This is one way of demonstrating what I wrote in my comment:

 out <- paste('{"ImportId":"', Y_Columns, '"}', sep = "")
 out
#[1] "{\"ImportId\":\"Y.1.1\"}"
 ?print
 print(out,quote=FALSE)
#[1] {"ImportId":"Y.1.1"}

Both R and regex patterns use escape characters to allow special characters to be displayed in print output or input. (And sometimes regex patterns need to have doubled escapes.) R has a few characters that need to be "escaped" in certain situation. You illustrated one such situation: including double-quote character inside a result that will be printed with surrounding double-quotes.
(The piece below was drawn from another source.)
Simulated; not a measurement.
{"formula": "Ca5YZn6", "space_group": "Cmmm", "property": "plasma frequency and Fermi velocity", "method": {"name": "r²SCAN", "program": "The DFT code and BoltzTraP2 26.3.1", "known_error": "In our tests on 28 metals, its plasma frequencies missed the measured ones by 13% in the median and were mostly too high, most of all in the magnets Fe and FeSn, at 1.7 and 2.6 times the measured."}, "notes": ["BoltzTraP2 interpolated the bands from 5941 irreducible k-points. The sums over the Fermi surface are at 300 K, without spin–orbit coupling. The plasma frequency is Drude's, unscreened. All electrons are taken to have one mean free path λ, which isn't calculated. Correlations that make electrons heavier are left out."], "structure": {"cell": {"a": 5.132, "b": 15.415, "c": 7.273}, "sites": [["Ca", "2a", 0, 0, 0], ["Ca", "4i", 0, 0.3331, 0], ["Ca", "4j", 0, 0.3314, 0.5], ["Y", "2d", 0, 0, 0.5], ["Zn", "4l", 0, 0.5, 0.2679], ["Zn", "8n", 0, 0.1622, 0.2564]], "relaxed_in": "r²SCAN", "starting_structure": "a calculated one from the Alexandria database"}, "values": {"plasma_frequency_eV": 4.67, "rms_fermi_velocity_1e5_m_per_s": 5.8, "resistivity_times_mean_free_path_1e-16_ohm_m2": 14.1, "lowest_plasma_frequency_eV": 4.36, "highest_plasma_frequency_eV": 4.89, "resistivity_times_mean_free_path_along_best_axis_1e-16_ohm_m2": 13.1, "resistivity_times_mean_free_path_along_worst_axis_1e-16_ohm_m2": 14.9}, "ground_state": {"method": "r²SCAN", "program": "dft", "energy_above_hull_meV_per_atom": 22, "magnetic_order": "none"}, "notes_on_the_results": {"notes": ["The plasma frequency is 4.89 eV along a, 4.73 along b and 4.36 along c, with a root mean square of 4.67. On their own k-mesh, these sums have 0.59 states per eV and atom at the Fermi level.", "The resistivity times λ is 13.1 × 10⁻¹⁶ Ω m² along a, 14.3 along b and 14.9 along c, with a harmonic mean of 14.1."]}, "run_times": {"this_property": ["r²SCAN single point with band energies, 13 runs (12 atoms, 160 k-points): from 10 s (bands at 60 k-points) to 81 s (bands at 2,236 k-points) on 16 vCPUs (AMD EPYC), summing to 7.5 min.", "BoltzTraP2, band interpolation and Boltzmann transport, 5 runs (12 atoms): from 4 s (8 bands, 60 irreducible k-points) to 32 s (9 bands, 2,236 irreducible k-points) on 4 vCPUs (AMD EPYC), summing to 57 s.", "BoltzTraP2, band interpolation and Boltzmann transport (12 atoms, 9 bands, 5,941 irreducible k-points): 97 s on 32 vCPUs (AMD EPYC).", "Together these used 2.9 vCPU-hours."]}}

If you were intending to include any single quotes inside a character value that was delimited by single quotes at the time of creation, they would have needed to be escaped as well.

out2 <- '\'quoted\''
nchar(out2)
#[1] 8   ... note that neither the surround single-quotes nor the backslashes get counted
> out2
[1] "'quoted'"  ... and the default output quote-char is a double-quote.

Here's a good Q&A to review:How to replace '+' using gsub() function in R

It has two answers, both useful: one shows how to double escape a special character and the other shows how to use teh fixed argument to get around that requirement.

And another potentially useful Q&A on the topic of handling Windows paths: File path issues in R using Windows ("Hex digits in character string" error)

And some further useful reading suggestions: Look at the series of help pages that start with capital letters. (Since I can never remember which one has which nugget of essential information, I tried ?Syntax first and it has a "See Also" list of essential reading: Arithmetic, Comparison, Control, Extract, Logic, NumericConstants, Paren, Quotes, Reserved. and I then realized what I wanted to refer you to was most likely ?Quotes where all the R-specific escape sequence letters should be listed.